To modern, especially populist ears, these questions seem reasonable—just, even. Nonetheless, Hamilton argued that in order to develop confidence in the market and earn international credit and standing, the U.S. must fund the bonds at face value and not distinguish between current and original owners. The funding dispute that arose may seem a slight matter to modern readers, but an understanding may be gained by comparing it with the argument over the Wall Street bank “bailouts” of 2008 and 2009 at the start of the Great Recession. Furthermore, to understand the passion of the funding debate, consider that upward of 40 percent of federal revenue in the 1790s went to pay interest on the funded debt.

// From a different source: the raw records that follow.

Simulation summary

trigonal Ir₂Cd₃ [P3̄m1], same cell size and shape as Ir₂In₃ by HSE06 hybrid DFT (remark: without LO-TO splitting) -> highest-frequency Γ mode without LO–TO splitting 218 cm⁻¹
monoclinic Mo₂SSe₃ [C2/m] by DD-r2SCANH -> calculated Eg 1.25 eV
cubic RuPtZnAl [F4̄3m] by N12 -> wavenumber of the lowest-lying optical phonon at the Brillouin zone centre (negative if imaginary) 158.4 cm⁻¹
rhombohedral InAl₃PSb₃ [R3m], [112̄0] axis strained uniaxially by -3% by HSE06 hybrid DFT -> mean atomic volume 27.9 Å^3/atom
orthorhombic HfSn₃Zr₄P₂ [Fmmm] by MACE-MPA-0 (machine-learned potential) -> E_form 0.20 eV per atom
HfZrS3Se [Pm], +2% uniaxial strain along [001] by rVV10 -> mean atomic volume 24.0 Å^3/atom
cubic LaInF₆ [Fm3̄m] by HSE06 hybrid DFT -> mean atomic volume 21.4 Å^3/atom
tetragonal YScAs₂O₈ [I4̄m2] by DFT (PBEsol) -> E_form -2.37 eV per atom
Mg2HfZrAu4 [P4/mmm] by SCAN (remark: doubtful: it includes the strain energy of another functional's geometry) -> E_form -0.81 eV per atom
rhombohedral HgCd₆SeTe₆ [R3m] by HSE06 hybrid DFT -> calculated Eg 0.70 eV
monoclinic BaC₂ [C2/m], same cell size and shape as CaC₂ by DFT (PBEsol) (remark: doubtful: a control may not isolate what it is meant to, or may not be quite as described) -> calculated Eg 0.87 eV
monoclinic Li₃NbO₄ [C2/m] by RPA@r2SCAN -> E_form -2.53 eV per atom
orthorhombic Sr₅Se₄Te [Immm] by HSE06 hybrid DFT -> calculated Eg 2.79 eV
rhombohedral In₅As₄Sb [R3m] by r2SCAN meta-GGA (remark: without LO-TO splitting) -> highest-frequency Γ mode without LO–TO splitting 223 cm⁻¹
tetragonal BaCuGe₃ [I4mm] by DFT (PBEsol) (remark: without LO-TO splitting) -> highest-frequency Γ mode without LO–TO splitting 206 cm⁻¹
orthorhombic Zr₂Co₂Au [Immm] by HSE06 hybrid DFT (remark: doubtful: it relaxed to a cell whose proportions differ from the given one's by over 8%; without LO-TO splitting) -> highest-frequency Γ mode without LO–TO splitting 313 cm⁻¹
LaTi2PdRh [I4mm] by r2SCAN meta-GGA (remark: without LO-TO splitting) -> highest-frequency Γ mode without LO–TO splitting 264 cm⁻¹
LaSc2AlN4 [Pmmm] by SevenNet-0 (machine-learned potential) -> wavenumber of the lowest-lying optical phonon at the Brillouin zone centre (negative if imaginary) -260.8 cm⁻¹
orthorhombic YBO₂S [Cmc2₁] by DFT (PBEsol) -> E_form -2.59 eV per atom
monoclinic SrCa₅O₆ [C2/m] by DFT (PBEsol) -> bulk modulus B 111 GPa
orthorhombic In₂Al₂N₃As [Cmm2] by DFT (PBEsol) -> wavenumber of the lowest-lying optical phonon at the Brillouin zone centre (negative if imaginary) 85.33 cm⁻¹
monoclinic VNi [P2₁/m], [010] axis strained uniaxially by +0.8% by SevenNet-l3i5 (machine-learned potential) -> wavenumber of the lowest-lying optical phonon at the Brillouin zone centre (negative if imaginary) 102.0 cm⁻¹
trigonal BeZnS₂ [P3m1], uniaxial [11̄00] strain of -3%, laterally clamped by PBEsol0 -> calculated smallest valence-to-conduction band gap at the same k-point 4.974 eV
B19 TiAu [Pmma], biaxial ε∥ = +1.5%, (001) plane by DFT (PBEsol) -> mean atomic volume 16.5 Å^3/atom [measured: unstrained TiAu (Pm-3m): volume = 17.23 Å³/atom (diffraction)]
Co2Al3 [P-3m1] by AM05 -> electronic density of states near the Fermi level (within about 0.2 eV) 0.785 states/eV per atom
trigonal GeSi₂ [P3̄m1], biaxial ε∥ = +1.5%, (0001) plane by Tersoff (force field) -> energy relative to the unstrained structure 5.866 meV per atom, ⟨σ∥⟩ (tension positive) 2.945 GPa
Y4MgZn [P4/mmm] by SevenNet-0 (machine-learned potential) -> mean atomic volume 27.8 Å^3/atom
orthorhombic Rh₃Sn [Fmmm] by HSE06 hybrid DFT -> electronic density of states near the Fermi level (within about 0.4 eV) 0.773 states/eV per atom
CdSn3Se4 [P4/mmm] by BEEF-vdW -> calculated Eg 0.00 eV
orthorhombic W₄Si₃Ge₅ [Imm2] by r2SCAN meta-GGA -> electronic density of states near the Fermi level (within about 0.4 eV) 0.172 states/eV per atom
rhombohedral Sn₅SSe₂Te₂ [R3m] by DFT (PBEsol) -> mean atomic volume 27.5 Å^3/atom
rhombohedral MgCdSeTe [R3m] by r2SCAN meta-GGA -> wavenumber of the lowest-lying optical phonon at the Brillouin zone centre (negative if imaginary) 41.63 cm⁻¹, average lattice thermal conductivity at 300 K 7.480 W/(m·K), lattice thermal conductivity perpendicular to the c axis at 300 K 8.042 W/(m·K), average lattice thermal conductivity of the isotopically pure crystal at 300 K 7.718 W/(m·K)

Hamilton’s position came to reflect that of most Federalists—mostly wealthy, urban types who were early proponents of the Constitution. In order to succeed, Hamilton believed, the government must primarily associate and concern itself with the wealthy, commercial elites. Hamilton held a strong belief that human nature was fundamentally selfish and thus there was no other course for a successful government than to fix its hopes on the affluent. Hamilton, of course, was on shaky constitutional ground. But he never wavered. The treasury secretary argued that the Constitution granted the federal government implied as well as enumerated powers, manifested in the “necessary and proper” clause.

Not everyone agreed. Secretary of State Jefferson and many rural, former Anti-Federalists felt that the Constitution did not explicitly authorize Hamilton’s program and that federal powers should be strictly limited for the protection of the masses. After all, they exclaimed, didn’t we just wage a revolution against such policies? The opponents of Hamilton and his centralizing fiscal programs crafted an identity similar to the “country” Whigs of Britain and began to label Federalists with the notorious pejoratives “Tory” or “loyalist.”

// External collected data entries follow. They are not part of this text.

First-principles data

| compound | space group | case | theory | remark | EA [eV] |
|---|---|---|---|---|---|
| ordered In0.875Al0.125Sb | F-43m, #216 | (100) surface, terminated by half a plane of In over 4 Sb, from the bulk band edges | r²SCAN+rVV10 | - | 4.19 |
| strontium orthoplumbate | Pbam, #55 | (101) surface, terminated by O over O, from the bulk band edges | r2SCAN meta-GGA | - | 2.94 |
| ordered Mg0.5Hg0.5Se | P3m1, #156 | (10-10) surface, terminated by MgSe over HgSe, from the bulk band edges | r²SCAN+rVV10 | - | 5.01 |
| NaSm3SiS7 | P6_3, #173 | (10-10) surface, terminated by S over S and Sm, from the bulk band edges | r2SCAN meta-GGA | 4f levels left out | 3.78 |
| ZnSnAsP | I2_12_12_1, #24 | (001) surface, terminated by half a plane of As over Sn, from the bulk band edges | r2SCAN meta-GGA | - | 4.38 |
| CrVO4-type indium orthophosphate | - | (010) surface, terminated by half a plane of In over 2 O, from the bulk band edges | HSE06 hybrid DFT | - | 5.37 |
| ordered CuAlTe1.5Se0.5 | C2, #5 | (20-1) surface, terminated by Te over Al, from the bulk band edges | HSE06 hybrid DFT | - | 3.39 |
| RhSi3P3 | P2_1, #4 | (100) surface, terminated by half a plane of Si over P, P, Si and Si, from the bulk band edges | r2SCAN meta-GGA | - | 4.08 |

Indeed, differing economic interests often linked to political interests and factions in the new republic. The commercial world of urban, coastal elites required an efficient transportation network and new roads for the rapid movement of goods into and out of the interior. Taxes, banks and the funding of debt would be required to generate the requisite investment. Those living in the semi-subsistence, rural world feared central power and were suspicious of “city values,” and most of these folks wished mainly to be left alone. Sound familiar? Indeed, this rural-versus-urban and cosmopolitan-versus-provincial conflict is still waged today. Exhibit one: the 2016 presidential election.

Aftershocks of Revolution: Explaining the Whiskey Rebellion

“Famous Whiskey Insurrection in Pennsylvania,” drawn by R.M. Devens in 1882.
A tea party protester in Colonial garb in 2009.

“An insurrection was announced and proclaimed and armed against, and marched against, but could never be found.” —Thomas Jefferson in a letter to James Monroe (May 26, 1795)

Consider the sketch and the photo above. The drawing depicts a riotous mob brutalizing and terrorizing a tax collector via the tried-and-true, all-American tactic of tarring and feathering. The image is similar to many depicting the struggle against British imperial taxation during the Revolutionary era. However, the scene depicted in this illustration is in Pennsylvania, and occurs a decade after the end of the War of Independence. The taxman is an American, a citizen of the United States, being tortured during the Whiskey Rebellion.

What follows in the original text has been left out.